You are browsing a read-only backup copy of Wikitech. The live site can be found at wikitech.wikimedia.org

Network monitoring

From Wikitech-static
Revision as of 18:17, 21 September 2017 by imported>Ayounsi (Adding BGPmin + RIPE rpki)
(diff) ← Older revision | Latest revision (diff) | Newer revision → (diff)
Jump to navigation Jump to search

Monitoring resources

Tool Auth Alerts Link
LibreNMS LDAP https://librenms.wikimedia.org/
Smokeping Open https://smokeping.wikimedia.org/
Prometheus Open https://grafana.wikimedia.org/dashboard/db/network-performances-global
Icinga LDAP Network monitoring#Icinga alerts https://icinga.wikimedia.org/icinga/
Logstash LDAP https://logstash.wikimedia.org/app/kibana#/dashboard/6bcd2a10-7d21-11e7-86fb-51c84229aeb7
External monitoring Open https://status.wikimedia.org/
RIPE Atlas Semi-open https://atlas.ripe.net
Rancid Internal N/A
BGPmon External https://bgpmon.net/
RIPE RPKI External https://my.ripe.net/#/rpki

Runbooks

Icinga alerts

host (ipv6) down

  • If service impacting (eg. full switch stack down).
    1. Depool the site if possible
    2. Ping/page netops
  • If not service impacting (eg. loss of redundancy, management nework)
    1. Decide if depooling the site is necessary
    2. Ping and open high priority task for netops

Router interface down

Example

CRITICAL: host '208.80.154.197', interfaces up: 212, down: 1, dormant: 0, excluded: 0, unused: 0<BR>xe-3/2/3: down -> Core: cr2-codfw:xe-5/0/1 (Zayo, circuitID) 36ms {#2909} [10Gbps wave]<BR>

The part that interests us is the one between the <BR> tags.

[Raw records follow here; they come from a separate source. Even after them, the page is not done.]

Relaxed structures from a DFT study of the aqueous equilibrium [Fe(H2O)6]³⁺ + C2H4N4 ⇌ [Fe(C2H5N4)(OH)(H2O)4]³⁺ + H2O; ligand, in any protonation state: 3-amino-1,2,4-triazole

They can include metastable forms and fragments. Learned potentials proposed many of the starting structures.

A dissolved species (2 C, 1 Fe, 14 H, 4 N and 5 O atoms, charge +3, sextet), relaxed in B3LYP-D4 in a continuum of water:
26
pbc="F F F"
Fe -0.407 -0.002 -0.895
C 0.809 -1.724 2.576
N 1.278 -0.484 2.91
C 0.986 0.338 1.871
N 1.273 1.626 1.793
N 0.347 -0.408 0.931
N 0.25 -1.699 1.399
H 0.902 -2.597 3.219
H 1.744 2.099 2.561
H 0.982 2.153 0.969
O -2.315 0.396 -0.179
O -0.074 2.049 -0.786
O -1.265 0.148 -2.792
O -0.737 -2.042 -1.036
O 1.449 -0.125 -1.81
H 0.514 2.45 -1.451
H -0.51 -2.413 -0.144
H -2.578 0.027 0.682
H -0.772 -0.176 -3.565
H 2.106 -0.75 -1.457
H 1.757 -0.224 3.774
H -3.065 0.257 -0.784
H -0.855 2.626 -0.707
H 1.488 -0.195 -2.78
H -1.668 0.995 -3.051
H -1.642 -2.327 -1.249

A dissolved species (2 C, 1 Fe, 16 H, 4 N and 6 O atoms, charge +3, sextet), relaxed in B3LYP-D4 in a continuum of water:
29
pbc="F F F"
Fe 0.044 0.915 0.007
C -0.124 -2.645 -1.933
N -0.291 -3.199 -0.694
C -0.244 -2.179 0.2
N -0.35 -2.294 1.515
N -0.07 -1.032 -0.502
N 0.012 -1.354 -1.842
H -0.107 -3.224 -2.854
H -0.191 -1.469 2.096
H -0.446 -3.21 1.946
O 0.323 2.909 0.474
O 0.942 1.162 -1.985
O 0.382 0.447 2.099
O -1.969 0.779 0.96
O -1.457 1.696 -1.324
O 2.241 0.78 0.394
H -0.406 -4.19 -0.476
H 0.709 3.148 1.334
H -0.408 3.528 0.306
H 0.766 0.284 -2.403
H 1.905 1.283 -2.003
H 1.326 0.555 2.311
H -0.123 0.949 2.761
H -2.232 1.606 1.4
H -2.098 0.082 1.625
H -2.329 1.274 -1.247
H -1.231 1.73 -2.268
H 2.734 1.595 0.201
H 2.694 0.075 -0.1

A dissolved species (2 C, 1 Fe, 14 H, 4 N and 5 O atoms, charge +3, sextet), relaxed in B3LYP-D4 in a continuum of water:
26
pbc="F F F"
Fe -0.579 -0.217 1.498
C 0.27 1.676 -0.98
N 0.779 1.605 -2.241
C 0.994 0.293 -2.533
N 1.479 -0.201 -3.657
N 0.609 -0.379 -1.439
N 0.158 0.48 -0.475
H 0 2.601 -0.478
H 1.6 -1.205 -3.769
H 1.739 0.417 -4.422
O -0.868 1.81 1.89
O -2.438 -0.264 0.557
O -1.173 -0.863 3.097
O 1.411 -0.019 2.078
O -0.126 -2.112 0.637
H 0.969 2.393 -2.864
H 0.61 -1.386 -1.265
H -0.334 2.193 2.608
H -1.786 2.095 2.044
H -3.117 -0.841 0.946
H -2.513 -0.351 -0.409
H -1.187 -1.814 3.293
H 2.128 -0.026 1.421
H 1.716 -0.546 2.836
H 0.548 -2.633 1.107
H -0.89 -2.704 0.518

A dissolved species (2 C, 1 Fe, 14 H, 4 N and 5 O atoms, charge +3, sextet), relaxed in B3LYP-D4 in a continuum of water:
26
pbc="F F F"
Fe -0.368 0.627 1.281
C 0.056 0.857 -1.878
N 0.144 0.069 -2.984
C 0.075 -1.23 -2.581
N 0.124 -2.302 -3.349
N -0.052 -1.179 -1.248
N -0.064 0.116 -0.812
H 0.08 1.944 -1.892
H 0.064 -3.232 -2.94
H 0.223 -2.209 -4.357
O -2.186 0.666 1.209
O -0.285 1.056 3.318
O -0.065 2.606 0.734
O -0.272 -1.464 1.574
O 1.768 0.562 1.434
H 0.245 0.389 -3.95
H -0.129 -1.948 -0.578
H -2.722 0.076 0.653
H -1.009 0.705 3.865
H 0.539 0.89 3.808
H -0.812 3.221 0.838
H 0.727 3.063 1.067
H -1.048 -1.871 1.997
H 0.512 -1.823 2.025
H 2.156 0.006 2.13
H 2.299 0.402 0.635

A dissolved species (2 C, 1 Fe, 14 H, 4 N and 5 O atoms, charge +3, sextet), relaxed in B3LYP-D4 in a continuum of water:
26
pbc="F F F"
Fe -0.554 0.113 -0.915
C 1.96 0.797 0.71
N 2.57 0.576 1.863
C 1.75 -0.29 2.517
N 1.971 -0.789 3.724
N 0.675 -0.562 1.743
N 0.792 0.125 0.58
H 2.327 1.448 -0.081
H 2.814 -0.522 4.227
H 1.318 -1.437 4.159
O -1.601 1.727 -0.15
O 0.313 -1.517 -1.857
O -2.017 0.012 -2.427
O -1.71 -1.204 0.204
O 0.556 1.383 -2.083
H -0.13 -1.164 1.923
H -2.525 1.854 -0.426
H -1.553 1.946 0.796
H 1.274 -1.651 -1.796
H 0.055 -1.707 -2.775
H -2.914 -0.251 -2.158
H -2.119 0.794 -2.997
H -1.811 -2.116 -0.121
H -2.588 -0.909 0.502
H 0.241 2.292 -2.23
H 0.903 1.055 -2.931

A dissolved species (2 C, 1 Fe, 14 H, 4 N and 5 O atoms, charge +3, sextet), relaxed in B3LYP-D4 in a continuum of water:
26
pbc="F F F"
Fe 0.148 -0.785 -0.758
C -0.965 1.705 2.476
N -0.285 2.632 1.778
C 0.193 2.038 0.634
N 0.903 2.637 -0.305
N -0.192 0.753 0.64
N -0.905 0.592 1.792
H -1.47 1.853 3.429
H 1.201 2.079 -1.11
H 1.155 3.618 -0.221
O -1.097 -1.937 0.596
O 1.24 0.215 -1.846
O 0.188 -2.528 -1.898
O 1.682 -1.549 0.475
O -1.667 -0.295 -1.682
H -0.154 3.609 2.054
H -1.311 -0.326 2.005
H -1.949 -2.247 0.243
H -0.688 -2.701 1.036
H 2.197 0.044 -1.861
H 0.953 -2.665 -2.483
H 0.005 -3.38 -1.466
H 2.393 -0.921 0.689
H 2.122 -2.35 0.142
H -1.85 -0.743 -2.527
H -1.846 0.65 -1.831

A dissolved species (2 C, 1 Fe, 14 H, 4 N and 5 O atoms, charge +3, sextet), relaxed in B3LYP-D4 in a continuum of water:
26
pbc="F F F"
Fe -0.902 -0.352 -0.195
C 1.669 2.68 0.626
N 2.626 1.707 0.708
C 2.007 0.527 0.448
N 2.579 -0.665 0.433
N 0.698 0.801 0.21
N 0.512 2.161 0.33
H 1.87 3.737 0.791
H 3.577 -0.762 0.602
H 2.026 -1.482 0.175
O -2.02 1.354 0.156
O -1.078 -0.992 1.769
O -0.779 -0.02 -2.241
O 0.159 -2.094 -0.566
O -2.73 -1.282 -0.574
H 3.615 1.837 0.925
H -1.374 2.101 0.219
H -2.688 1.596 -0.508
H -1.614 -1.786 1.943
H -0.281 -1.065 2.323
H -1.595 -0.129 -2.76
H -0.359 0.802 -2.549
H -0.05 -2.888 -0.043
H 0.272 -2.376 -1.491
H -3.438 -1.188 0.087
H -2.703 -2.224 -0.819

A dissolved species (2 C, 1 Fe, 14 H, 4 N and 5 O atoms, charge +3, sextet), relaxed in B3LYP-D4 in a continuum of water:
26
pbc="F F F"
Fe 0.235 -0.816 -0.688
C -0.961 1.737 2.466
N -0.208 2.632 1.803
C 0.305 2.014 0.687
N 1.097 2.577 -0.208
N -0.137 0.748 0.672
N -0.912 0.619 1.788
H -1.508 1.908 3.392
H 1.422 2.001 -0.99
H 1.389 3.545 -0.11
O -1.011 -1.954 0.674
O 1.249 0.197 -1.838
O 0.381 -2.611 -1.738
O 1.807 -1.48 0.529
O -1.623 -0.445 -1.618
H -0.049 3.603 2.086
H -1.357 -0.283 1.988
H -1.866 -2.268 0.336
H -0.596 -2.714 1.117
H 0.897 0.437 -2.713
H 0.569 -2.563 -2.691
H -0.31 -3.284 -1.618
H 2.449 -0.808 0.819
H 2.331 -2.215 0.164
H -1.836 -1.036 -2.362
H -1.758 0.461 -1.947

A dissolved species (2 C, 1 Fe, 14 H, 4 N and 5 O atoms, charge +3, sextet), relaxed in B3LYP-D4 in a continuum of water:
26
pbc="F F F"
Fe -0.69 -0.402 -0.729
C 2.491 1.223 1.554
N 1.614 1.083 2.564
C 0.45 0.562 2.048
N -0.639 0.281 2.741
N 0.618 0.39 0.73
N 1.891 0.808 0.468
H 3.507 1.607 1.625
H -0.673 0.437 3.745
H -1.436 -0.121 2.24
O -1.115 1.571 -1.339
O -2.099 -0.632 0.422
O 1.025 -0.146 -2.027
O -1.697 -0.999 -2.467
O 0.081 -2.321 -0.41
H 1.789 1.322 3.543
H 2.249 0.752 -0.492
H -1.371 2.193 -0.637
H -1.79 1.655 -2.036
H -2.909 -0.101 0.336
H 1.435 -0.94 -2.411
H 0.92 0.486 -2.759
H -1.164 -1.379 -3.186
H -2.456 -1.594 -2.34
H -0.542 -2.962 -0.027
H 0.512 -2.771 -1.158

A dissolved species (2 C, 1 Fe, 14 H, 4 N and 5 O atoms, charge +3, sextet), relaxed in B3LYP-D4 in a continuum of water:
26
pbc="F F F"
Fe -0.93 0.985 0.536
C 0.758 0.306 -2.028
N 1.588 -0.645 -2.531
C 1.709 -1.634 -1.601
N 2.428 -2.735 -1.704
N 0.948 -1.243 -0.57
N 0.357 -0.039 -0.835
H 0.476 1.219 -2.549
H 2.962 -2.924 -2.549
H 2.447 -3.41 -0.943
O -0.544 -0.767 1.767
O 0.81 1.739 1.461
O -1.23 2.453 -0.501
O -2.526 -0.123 -0.234
O -2.115 1.617 2.133
H 2.045 -0.627 -3.446
H 0.768 -1.714 0.321
H -1.316 -1.314 1.988
H -0.074 -0.611 2.603
H 0.656 2.298 2.243
H 1.491 1.095 1.722
H -0.676 3.249 -0.444
H -3.403 0.083 0.135
H -2.45 -1.093 -0.23
H -2.252 2.574 2.238
H -1.925 1.26 3.018

A dissolved species (2 C, 1 Fe, 14 H, 4 N and 5 O atoms, charge +3, sextet), relaxed in B3LYP-D4 in a continuum of water:
26
pbc="F F F"
Fe -0.936 0.986 0.542
C 0.737 0.312 -2.031
N 1.575 -0.632 -2.534
C 1.713 -1.615 -1.599
N 2.445 -2.708 -1.702
N 0.952 -1.229 -0.566
N 0.346 -0.034 -0.834
H 0.44 1.218 -2.555
H 2.978 -2.894 -2.549
H 2.477 -3.379 -0.938
O -0.538 -0.764 1.774
O 0.802 1.741 1.468
O -1.222 2.46 -0.493
O -2.538 -0.121 -0.22
O -2.139 1.604 2.126
H 2.028 -0.613 -3.451
H 0.781 -1.699 0.326
H -1.307 -1.32 1.985
H -0.081 -0.604 2.617
H 0.648 2.308 2.245
H 1.48 1.096 1.737
H -0.642 3.238 -0.447
H -3.357 -0.102 0.305
H -2.387 -1.053 -0.454
H -2.286 2.559 2.236
H -1.966 1.24 3.011

A dissolved species (2 C, 1 Fe, 14 H, 4 N and 5 O atoms, charge +3, sextet), relaxed in B3LYP-D4 in a continuum of water:
26
pbc="F F F"
Fe -0.737 -0.383 -0.715
C 2.503 1.164 1.529
N 1.635 1.039 2.548
C 0.456 0.541 2.044
N -0.631 0.279 2.747
N 0.607 0.369 0.723
N 1.885 0.763 0.449
H 3.527 1.529 1.591
H -0.655 0.438 3.75
H -1.447 -0.09 2.251
O -1.115 1.586 -1.365
O -2.172 -0.525 0.423
O 0.971 -0.17 -2.036
O -1.741 -1.058 -2.417
O -0.016 -2.308 -0.315
H 1.824 1.274 3.526
H 2.231 0.703 -0.515
H -1.404 2.21 -0.676
H -1.759 1.667 -2.089
H -2.919 0.092 0.35
H 1.339 -0.986 -2.417
H 0.878 0.458 -2.772
H -1.219 -1.462 -3.132
H -2.514 -1.631 -2.276
H -0.467 -3.037 -0.775
H 0.938 -2.461 -0.431

A dissolved species (2 C, 1 Fe, 14 H, 4 N and 5 O atoms, charge +3, sextet), relaxed in B3LYP-D4 in a continuum of water:
26
pbc="F F F"
Fe -0.7 -0.4 -0.724
C 2.49 1.216 1.552
N 1.617 1.07 2.564
C 0.451 0.552 2.048
N -0.636 0.266 2.743
N 0.615 0.389 0.728
N 1.887 0.808 0.465
H 3.507 1.599 1.623
H -0.669 0.418 3.747
H -1.437 -0.126 2.24
O -1.126 1.574 -1.333
O -2.117 -0.621 0.418
O 1.011 -0.133 -2.028
O -1.699 -1.013 -2.461
O 0.046 -2.32 -0.367
H 1.795 1.303 3.544
H 2.242 0.76 -0.495
H -1.411 2.184 -0.631
H -1.783 1.658 -2.047
H -2.92 -0.081 0.331
H 1.407 -0.922 -2.434
H 0.906 0.516 -2.744
H -1.164 -1.409 -3.17
H -2.465 -1.598 -2.331
H -0.616 -3.032 -0.317
H 0.77 -2.657 -0.922

A dissolved species with 12 outer waters (2 C, 1 Fe, 38 H, 4 N and 17 O atoms, charge +3, sextet), relaxed in B3LYP-D4 in a continuum of water:
62
pbc="F F F"
Fe -0.017 1.095 -0.119
C 1.4 0.41 -2.883
N 2.046 -0.604 -3.514
C 2.135 -1.64 -2.636
N 2.692 -2.818 -2.86
N 1.541 -1.214 -1.51
N 1.085 0.064 -1.664
H 1.176 1.373 -3.335
H 3.119 -3.037 -3.772
H 2.699 -3.518 -2.123
O 0.516 -0.672 0.984
O 1.753 1.883 0.658
O -0.336 2.599 -1.172
O -1.683 0.096 -0.793
O -1.051 1.743 1.57
H 2.425 -0.612 -4.508
H 1.409 -1.684 -0.61
H -0.246 -1.114 1.435
H 1.168 -0.475 1.699
H 1.975 1.527 1.551
H 1.691 2.881 0.738
H 0.289 3.34 -1.115
H -2.514 0.407 -0.333
H -1.674 -0.902 -0.718
H -1.066 2.73 1.71
H -0.867 1.3 2.443
O -0.609 0.338 3.809
H -1.108 0.538 4.616
H -0.972 -0.509 3.456
O 1.378 4.501 0.704
H 1.954 5.064 1.243
H 0.471 4.603 1.079
O -1.142 -4.156 3.756
H -0.963 -4.926 3.193
H -0.379 -4.11 4.354
O -2.719 3.832 -0.624
H -1.912 3.341 -0.918
H -3.335 3.136 -0.342
O -1.521 -1.851 2.342
H -1.393 -2.692 2.847
H -2.49 -1.668 2.324
O 1.991 0.459 2.968
H 2.723 0.148 3.521
H 1.183 0.465 3.529
O -1.226 4.407 1.583
H -1.877 4.374 0.834
H -1.645 4.911 2.297
O 3.871 -3.374 -5.434
H 3.476 -4.095 -5.951
H 4.825 -3.557 -5.436
O -1.738 -2.546 -0.443
H -1.622 -2.524 0.53
H -0.944 -2.988 -0.782
O -3.654 1.077 0.713
H -3.966 0.297 1.225
H -2.898 1.42 1.232
O 3.02 -0.816 -6.012
H 3.41 -1.72 -5.939
H 3.764 -0.229 -6.218
O -4.214 -1.247 2.157
H -4.718 -1.914 1.664
H -4.691 -1.145 2.997

A dissolved species with 12 outer waters (2 C, 1 Fe, 38 H, 4 N and 17 O atoms, charge +3, sextet), relaxed in B3LYP-D4 in a continuum of water:
62
pbc="F F F"
Fe -0.408 0.317 -0.018
C 1.779 2.939 2.608
N 1.236 2.138 3.539
C 0.468 1.213 2.879
N -0.23 0.237 3.46
N 0.556 1.434 1.564
N 1.372 2.521 1.434
H 2.437 3.787 2.791
H -0.349 0.249 4.469
H -0.936 -0.222 2.875
O -1.386 2.054 -0.527
O -1.825 -0.233 1.122
O 1.206 0.763 -1.245
O -1.159 -0.582 -1.762
O 0.619 -1.338 0.61
H 1.363 2.217 4.587
H 1.587 2.926 0.488
H -2.366 1.904 -0.674
H -1.046 2.601 -1.286
H -2.596 0.356 1.155
H 1.775 0.053 -1.645
H 1.643 1.642 -1.322
H -0.662 -1.384 -2.091
H -2.123 -0.831 -1.728
H 0.227 -2.231 0.384
H 1.599 -1.444 0.516
O -0.399 3.429 -2.608
H -0.922 4.156 -2.978
H -0.481 2.665 -3.24
O 2.59 -1.321 -2.195
H 2.984 -1.671 -1.357
H 3.318 -1.228 -2.829
O 0.258 -2.673 -2.606
H 1.166 -2.28 -2.575
H 0.119 -2.976 -3.516
O 1.855 3.36 -1.123
H 2.631 3.851 -1.432
H 1.099 3.592 -1.718
O 2.114 -4.631 0.664
H 2.143 -4.999 1.56
H 1.171 -4.406 0.507
O -3.748 -1.206 -1.507
H -3.635 -1.863 -0.777
H -4.222 -1.659 -2.222
O -2.847 -2.658 0.603
H -3.377 -3.002 1.337
H -2.467 -1.79 0.915
O -0.398 -3.685 -0.116
H -0.292 -3.498 -1.075
H -1.337 -3.484 0.112
O 1.502 2.263 6.231
H 1.259 3.119 6.62
H 2.403 2.093 6.552
O 3.169 -2.16 0.296
H 3.926 -1.947 0.862
H 2.913 -3.1 0.494
O -3.96 1.464 -0.781
H -3.992 0.525 -1.077
H -4.479 1.959 -1.432
O -0.623 1.112 -3.966
H -1.36 1.037 -4.591
H -0.86 0.524 -3.215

In this example:

  • Interface name is xe-3/2/3
  • Description is Core: cr2-codfw:xe-5/0/1 (Zayo, circuitID) 36ms {#2909} [10Gbps wave]
    • Type is Core, other types are for example: Peering, Transit, OOB.
    • The other side of the link is cr2-codfw:xe-5/0/1
    • The circuit is operated by Zayo, with the after-mentioned circuit ID
    • The remaining informations are optional (latency, speed, cable#)

If such alert shows up:

First, all links are redundant, but don't hesitate to depool the site if it's showing signs of a larger outage.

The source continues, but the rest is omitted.